On top of the aforementioned bigger reliever names, there’s still a litany of solid free agent ‘pen arms available including Collin McHugh, Andrew Chafin, Brad Boxberger, Tony Watson, Adam Ottavino and others.
Rather than spending large on one arm, adding both Andrew Chafin/Tony Watson and Collin McHugh/Ryan Tepera could dramatically improve a talented bullpen that is in need of some vets.
Anything shy of a postseason appearance in 2022 would be a disappointment for a Cardinals team that won 90 games last year against all odds. That said, there is still plenty to be answered on the other side of the lockout for St. Louis.
Can they really count on a 40-year-old starter and a pair of arms in Flaherty and Matz, who have each battled injury over the last couple years, to hold down the main three spots of the rotation?
Even with those three healthy and contributing, are Dakota Hudson, Miles Mikolas, Matthew Liberatore and Jake Woodford viable options to battle it out for the other two spots in the rotation?
On the bullpen side, which Alex Reyes are we going to get in 2022?

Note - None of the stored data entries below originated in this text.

Estimates for ideal, clean interfaces

crystal & theory & work of interfacial separation [J m-2] \\
\hline
WP2 (021) on NbP (101) & estimated r²SCAN+rVV10 & 2.33 \\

Surrogate-model predictions

compound	theory	remark	interfacial work of separation [J/m2]
VTc(100)/SiC(110) (F$\bar{4}$3m) junction	ML-estimated r2SCAN+rVV10	this method failed a lab check: work of separation	4.83
LaYO$_{3}$(001)/rhombohedral GeTe(11$\bar{2}$0) junction	ML-estimated r2SCAN+rVV10	-	1.17
Zr$_{3}$Al$_{3}$C$_{5}$(0001)/TiRu(110) junction	ML-estimated r2SCAN+rVV10	-	3.3
CrN(100)/cubic CdS(110) junction	ML-estimated r2SCAN+rVV10	-	0.66
P6/mmm YGa2(0001) on R-3m Ba2NF(0001)	ML-estimated r2SCAN+rVV10	this method failed a lab check: work of separation	1.19
PtSi(011)/ScAl$_{3}$C$_{3}$(0001) junction	ML-estimated r2SCAN+rVV10	this method failed a lab check: work of separation	3.66
Pnnm Zr2Se(010) on I4/mcm CoSn2(100)	ML-estimated r2SCAN+rVV10	-	2.28
Sb$_{2}$Te(0001)/Al(110) junction	ML-estimated r2SCAN+rVV10	-	0.7
LaCuO$_{3}$(01$\bar{1}$2)/PdS$_{2}$(001) junction	ML-estimated r2SCAN+rVV10	this method failed a lab check: work of separation	1.04
ThSe(100)/LaSb(100) junction	ML-estimated r2SCAN+rVV10	-	0.73
hexagonal NbN(10$\bar{1}$0)/Tm(0001) junction	ML-estimated r2SCAN+rVV10	-	3.91
ZrTe(10$\bar{1}$0)/CaAl$_{4}$O$_{7}$(110) junction	ML-estimated r2SCAN+rVV10	this method failed a lab check: work of separation	0.55
Ti$_{2}$AlN(0001)/OsP$_{2}$(010) junction	ML-estimated r2SCAN+rVV10	this method failed a lab check: work of separation	5.64
YGe(001)/HoHg(111) junction	ML-estimated r2SCAN+rVV10	-	1.94
β-Co(111)/Sb$_{2}$Te$_{2}$Se(0001) junction	ML-estimated r2SCAN+rVV10	this method failed a lab check: work of separation	1.14
Mo(110)/BaHfN$_{2}$(001) junction	ML-estimated r2SCAN+rVV10	this method failed a lab check: work of separation	0.89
Estimates for ideal, clean interfaces

estimated r²SCAN+rVV10 gives RbSmS₂(0001) (R3̄m) covered by SrMg₂Sb₂(0001) (P3̄m1) a work of separation of 0.2 J/m².

estimated r²SCAN+rVV10 gives Ba₂OTe(001) (P4/nmm) covered by BiVO₄(010) (Pbcn) a work of separation of 0.8 J/m².

estimated r²SCAN+rVV10 predicts that Pm-3m TaIr3(100) on I4/mcm Hf2Si(211) has a work of separation of 5.7 J/m².

estimated r²SCAN+rVV10 gives CuSe₂(101) (Pnnm) covered by VB(010) (Cmcm) a work of separation of 4.1 J/m².

estimated r²SCAN+rVV10 gives AlInAs₂(001) (P4̄m2) [zincblende (100)] covered by Ge(100) (Fd3̄m) a work of separation of 1 J/m².

estimated r²SCAN+rVV10 gives Ti₅Al₂C₃(0001) (R3̄m) covered by TaO₂(100) (P4₂/mnm) a work of separation of 3.2 J/m².

estimated r²SCAN+rVV10 gives P63/mmc Ti3AlC2(0001) on Pm-3m ScPt(110) a work of separation of 3.4 J/m².

estimated r²SCAN+rVV10 predicts that P63/mmc Ru2B3(10-11) on Im-3m Na(100) has a work of separation of 1.7 J/m².

estimated r²SCAN+rVV10 predicts that Au(001)/ZnTiO₃(101̄4) (ilmenite structure) (remark: this method failed a lab check: a work of adhesion's change between two substrates) has a work of separation of 0.8 J/m².

estimated r²SCAN+rVV10 predicts that AlPO₄(0001) (P3₁21) covered by Ti₃O(0001) (P3̄1c) (remark: this method failed a lab check: work of separation) has a work of separation of 2.7 J/m².

estimated r²SCAN+rVV10 predicts that MgV₂O₆(001) (C2/m) covered by Co₂B(101) (I4/mcm) (remark: this method failed a lab check: work of separation) has a work of separation of 1.5 J/m².

estimated r²SCAN+rVV10 predicts that PdHg(101) (P4/mmm) covered by TiN(100) (Fm3̄m) has a work of separation of 1.5 J/m².

estimated r²SCAN+rVV10 predicts that V₃B₄(001) (Immm) covered by Ru₂Si(010) (Pnma) has a work of separation of 5.4 J/m².

estimated r²SCAN+rVV10 predicts that Fm-3m NbN(100) on P63/mmc Ti2GaN(10-10) has a work of separation of 1.4 J/m².

estimated r²SCAN+rVV10 predicts that Tl(0001)/YF₃(001) (β-YF3 structure) (remark: this method failed a lab check: a work of adhesion's change between two substrates) has a work of separation of 0.4 J/m².

estimated r²SCAN+rVV10 gives TiH₂(101) (I4/mmm) covered by YPt₂(100) (Fd3̄m) a work of separation of 2.5 J/m².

Kodi Whitley was stellar over his last 15 appearances, can that be expected to roll into next season?
It’s impossible to answer all of these questions, however adding depth in the likely case that the answer is “No” to at least one of those propositions is the obvious move for a Cardinals team that has some decent tradable assets and a good deal of money cleared up.
Aside from the duo of Yadier Molina, and Paul Goldschmidt, the Cardinals position players will all be 31 years old or younger at the start of next season (hopefully), making all in urgency not necessarily essential, however for a Cardinals team that is right on the edge of being a true contender, it’s hard to justify not loading up a bit more for this coming season.
The combination of the Cardinals strong finish in 2021, an exciting core, financial flexibility and the final season of St. Louis legends Adam Wainwright and Yadier Molina’s storied careers should be enough to push the team’s front office to continue pushing forward.
I don’t know about you, but there were few games I enjoyed last year more than Adam Wainwright in a winner-take-all postseason game. Hopefully the Cardinals can get us at least one more of those.